Problem to work on → The expected output is exactly the lines below, starting at the line with "functional: r²SCAN" and ending at the line with "(296 K, diffraction)", both included; no other line belongs in it.
= = = = =
Zn2Os2O7 (space group No. 98)
functional: r²SCAN
maximum local magnetic moment: 0.94 μ_B
magnetic polarization J: 0.00 T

Computed values

Formula  Space group  System  Method  Cell volume per atom [Å³ per atom]  experiment
rhombohedral CdAl4Sb4S  R3m  -  HSE  28.6  -
scheelite ScVO4  -  -  GGA-PBEsol  10.3  ScVO4 (I41/amd): volume = 11.79 Å³/atom (296 K, diffraction)
EuGe2-type BaSi2  -  +1.6% uniaxial deformation along [11-20]  GGA-PBEsol  24.8  unstrained BaSi2 (P-3m1): volume = 25.20 Å³/atom (diffraction)
orthorhombic Zr2MnNi2  Immm  -  MACE-MPA-0 (machine-learned potential)  16.1  -
Heusler Ni2CuSn  -  -0.75% uniaxial deformation along [001]  SevenNet-l3i5 (machine-learned potential)  13.3  unstrained Ni2CuSn (Fm-3m): volume = 13.05 Å³/atom (diffraction)
triclinic C6H6In2F2O4  P-1  -  HSE06+D3  11.3  -
PdCoNiAuIn6  Pm  -  r²SCAN  19.3  -
orthorhombic ScTiCu  Cmmm  -  PET-OMat-S (machine-learned potential)  17.3  -
orthorhombic BaAg2SiSe2Te2  Fmm2  -  SOGGA  27.3  -
rhombohedral La4Ti3O12  R-3  -  GGA-PBEsol  12.1  volume = 12.33 Å³/atom (diffraction)
trigonal Nb2Ti3Cu4  P-3m1  -  SevenNet-l3i5 (machine-learned potential)  15.0  -
cubic WCo3  Pm-3n  -  GGA-PBEsol  11.6  WCo3 (P63/mmc): volume = 11.69 Å³/atom (diffraction)
orthorhombic SrCuSe2  Cmcm  (001) biaxial strain, ε = -1.2%  GGA-PBEsol  24.9  -
Fe2Co2Al  R-3m  -  r²SCAN  11.6  -
orthorhombic Cd4SnTe5  Imm2  -  PET-OMat-S (machine-learned potential)  38.4  -
C10F8  P21/c  +1.6% uniaxial strain along [010]  PET-OMat-S+D3(BJ) (machine-learned potential)  13.1  unstrained C10F8 (P21/c): volume = 11.76 Å³/atom (100 K, diffraction)
monoclinic Pb3MoO6  C2/m  (001) biaxial strain, ε = -1%  PET-MAD-S 1.6 (machine-learned potential)  15.4  -
cubic CsHgBr3  Pm-3m  -  r²SCAN  35.3  volume = 38.42 Å³/atom (diffraction)
C34H22S4  C2/m  -  rVV10  10.9  volume = 11.16 Å³/atom (150 K, diffraction)
orthorhombic In4AlP3As2  Imm2  -  GGA-PBEsol  25.3  -
α-quartz SiO2  -  -  r2SCAN+D3(BJ)-ATM  12.4  volume = 12.54 Å³/atom (diffraction)
orthorhombic ScMnAl  Imma  -  MACE-MPA-0 (machine-learned potential)  16.6  -
tetragonal Pb7Bi3O2  I4/mmm  -  LDA  26.7  -
hexagonal Rb2NbVS4  P-6m2  -  r²SCAN  20.5  -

First-principles data

Q: What does r²SCAN give for Li2GaInO4 (space group C2/m, no. 12)?
A: The ΔE_f is -2.03 eV/atom.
= = = = =
Completed exercise →
functional: r²SCAN
maximum local magnetic moment: 0.94 μ_B
magnetic polarization J: 0.00 T

Computed values

Formula  Space group  System  Method  Cell volume per atom [Å³ per atom]  experiment
rhombohedral CdAl4Sb4S  R3m  -  HSE  28.6  -
scheelite ScVO4  -  -  GGA-PBEsol  10.3  ScVO4 (I41/amd): volume = 11.79 Å³/atom (296 K, diffraction)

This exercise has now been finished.